== EXCERPT ==
* * * * *
5.2 Noncorrelated Subqueries

5.2 Noncorrelated Subqueries

Noncorrelated subqueries allow each row from the containing SQL statement to be compared to a set of values. Divide noncorrelated subqueries into the following three categories, depending on the number of rows and columns returned in their result set:

Single-row, single-column subqueries
Multiple-row, single-column subqueries
Multiple-column subqueries

Depending on the category, different sets of operators may be employed by the containing SQL statement to interact with the subquery.

5.2.1 Single-Row, Single-Column Subqueries

A subquery that returns a single row with a single column is treated like a scalar by the containing statement; not surprisingly, these types of subqueries are known as scalar subqueries. The subquery may appear on either side of a condition, and the usual comparison operators (=, <, >, !=, <=, >=) are employed. The following query illustrates the utility of single-row, single-column subqueries by finding all employees earning an above-average salary. The subquery returns the average salary, and the containing query then returns all employees who earn more than that amount.
* * * * *
== WORK REQUIRED ==
Using the text on noncorrelated subqueries, decide whether each statement below agrees with it. Answer yes or no for each and quote the deciding words exactly.
1. Noncorrelated subqueries are divided into four categories.
2. A scalar subquery may stand on either side of a condition.
3. In the query described, the subquery returns the highest salary.
* * * * *
First-principles data

[SOGGA11] Na₅BiF₈ [C2/m], cell parameters taken from Ag₅BiF₈: calculated lowest direct band-gap energy E_dir = 5.193 eV
[HLE16] AuGeAs [R3m]: calculated lowest direct band-gap energy E_dir = 0.748 eV
[EV93] ceria (CeO2) [Fm-3m], +1.6% uniaxial strain along [110]: calculated lowest direct band-gap energy E_dir = 1.986 eV [measured: unstrained CeO2 (fluorite, Fm-3m): smallest direct gap 3.37 eV (powder, diffuse reflectance)]
[r²SCAN] InS [Pnnm], +0.5% biaxial strain in the (001) plane: calculated lowest direct band-gap energy E_dir = 2.086 eV [measured: unstrained InS (Pnnm): smallest direct gap 2.44 eV (single crystal, 300 K, optical measurements)]
[HSE06+D3] SiAsS [P-1], ε = +2.4% along [100], all other strain components zero: calculated lowest direct band-gap energy E_dir = 2.623 eV, total energy per atom referenced to zero strain = 1.076 meV/atom, uniaxial stress (tension positive) = 0.686 GPa
[HSEsol] scheelite-type yttrium orthovanadate: calculated lowest direct band-gap energy E_dir = 4.538 eV [measured: YVO4 (zircon, I41/amd): band gap 3.8 eV (single crystal, optical absorption and reflectance)]
[HSE06] magnesium thioaluminate [P-42m]: calculated lowest direct band-gap energy E_dir = 4.212 eV [measured: MgAl2S4 (Pnma): optical gap 4.33 eV (at 13 K, by optical absorption, on a single crystal)]
[HSE06] CuIn₃Sb₂Te₂ [P-4m2]: calculated lowest direct band-gap energy E_dir = 0.498 eV
[r²SCAN] TiSiC₂ [P3m1], under 9 GPa pressure: calculated lowest direct band-gap energy E_dir = 1.196 eV
[evGW0@r2SCAN] LiY₂AuO₂Te₂ [P-4m2], ε_[100] = +0.8%, uniaxial: calculated lowest direct band-gap energy E_dir = 2.293 eV
[HSE06] KAgC₂ [P4/mmm], (110) in-plane biaxial strain of -0.75%: calculated lowest direct band-gap energy E_dir = 3.597 eV, total energy per atom referenced to zero strain = 1.377 meV/atom, mean in-plane stress σ_∥ (positive = tensile) = -1.213 GPa
[HSE06] delafossite cuprous aluminate [R-3m], (11-20) in-plane biaxial strain of -3%: calculated lowest direct band-gap energy E_dir = 3.906 eV
[HSE06] SrMoS4 [I41/a]: calculated lowest direct band-gap energy E_dir = 1.628 eV
[HSE06] AlBN₂ [Pc], ε_[001] = +0.5%, uniaxial: calculated lowest direct band-gap energy E_dir = 4.463 eV
[PBEsol+D3] BaAu₂SnSe₄ [I222]: calculated lowest direct band-gap energy E_dir = 0.689 eV
[rVV10] CuAlCOCl₄ [P-1]: calculated lowest direct band-gap energy E_dir = 3.553 eV
[vdW-DF-C09] YTeI [P4/nmm]: calculated lowest direct band-gap energy E_dir = 1.004 eV
[LDA] Mg₂CdHgZnSe₅ [Cm]: calculated lowest direct band-gap energy E_dir = 0.786 eV
[DD-RSH-CAM] osmium tetraphosphide [C222₁]: calculated lowest direct band-gap energy E_dir = 1.714 eV [measured: OsP4 (h, triclinic, P-1): band gap 0.6 eV (powder, 450 to 500 K, thermal gap, twice the resistivity activation energy, resistivity vs temperature)]
[HSE06] CsCu₂BiCl₆ [R-3], under 0.5 GPa pressure: calculated lowest direct band-gap energy E_dir = 3.589 eV
[r²SCAN] NaInTe₂ [I-42d]: calculated lowest direct band-gap energy E_dir = 1.782 eV
[SOGGA] chalcopyrite beryllium silicon nitride: calculated lowest direct band-gap energy E_dir = 3.297 eV
[PBEsol] rock-salt strontia [Fm-3m]: calculated lowest direct band-gap energy E_dir = 3.264 eV [measured: smallest direct gap 5.79 eV (NaCl type, single crystal, 2 K, direct gap at X point)]
[PBE0] InSb₃Se₃Te₃ [Pm]: calculated lowest direct band-gap energy E_dir = 1.514 eV
[PBEsol] SrPdBr₆ [R-3m]: calculated lowest direct band-gap energy E_dir = 0.189 eV
[r²SCAN] RuGa₂ [Fddd], (100) in-plane biaxial strain of +2% (remark: doubtful: the gap is so narrow that the bands may be crossed or inverted): calculated lowest direct band-gap energy E_dir = 1.157 eV
[HSEsol] KRhSe₂ [P-3m1]: calculated lowest direct band-gap energy E_dir = 2.044 eV
[HSE06] Mg₂CdZnO₄ [P-4m2], ε_[001] = +0.5%, uniaxial: calculated lowest direct band-gap energy E_dir = 2.918 eV
[HSE06] Li₂ZnSiSe₂S₂ [C2]: calculated lowest direct band-gap energy E_dir = 4.130 eV, directionally averaged hole effective mass (harmonic mean) = 0.922 m0, G_VRH = 21.33 GPa, E_VRH = 54.86 GPa, polycrystalline Poisson's ratio ν (Hill average) = 0.286, polycrystalline longitudinal elastic wave velocity v_l = 4.684 km s⁻¹
[r2SCAN+D4] NaSrAlH₆ [F-43m], applied [001]–[110] shear of +4.5%: calculated lowest direct band-gap energy E_dir = 3.184 eV
[WC] Ba₂SF₂ [P-3m1]: calculated lowest direct band-gap energy E_dir = 3.528 eV
[r2SCANh] SnGe₂O₆ [P-31m]: calculated lowest direct band-gap energy E_dir = 3.324 eV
* * * * *
== WRITTEN ANSWER ==
1. No: "Divide noncorrelated subqueries into the following three categories"
2. Yes: "The subquery may appear on either side of a condition"
3. No: "The subquery returns the average salary"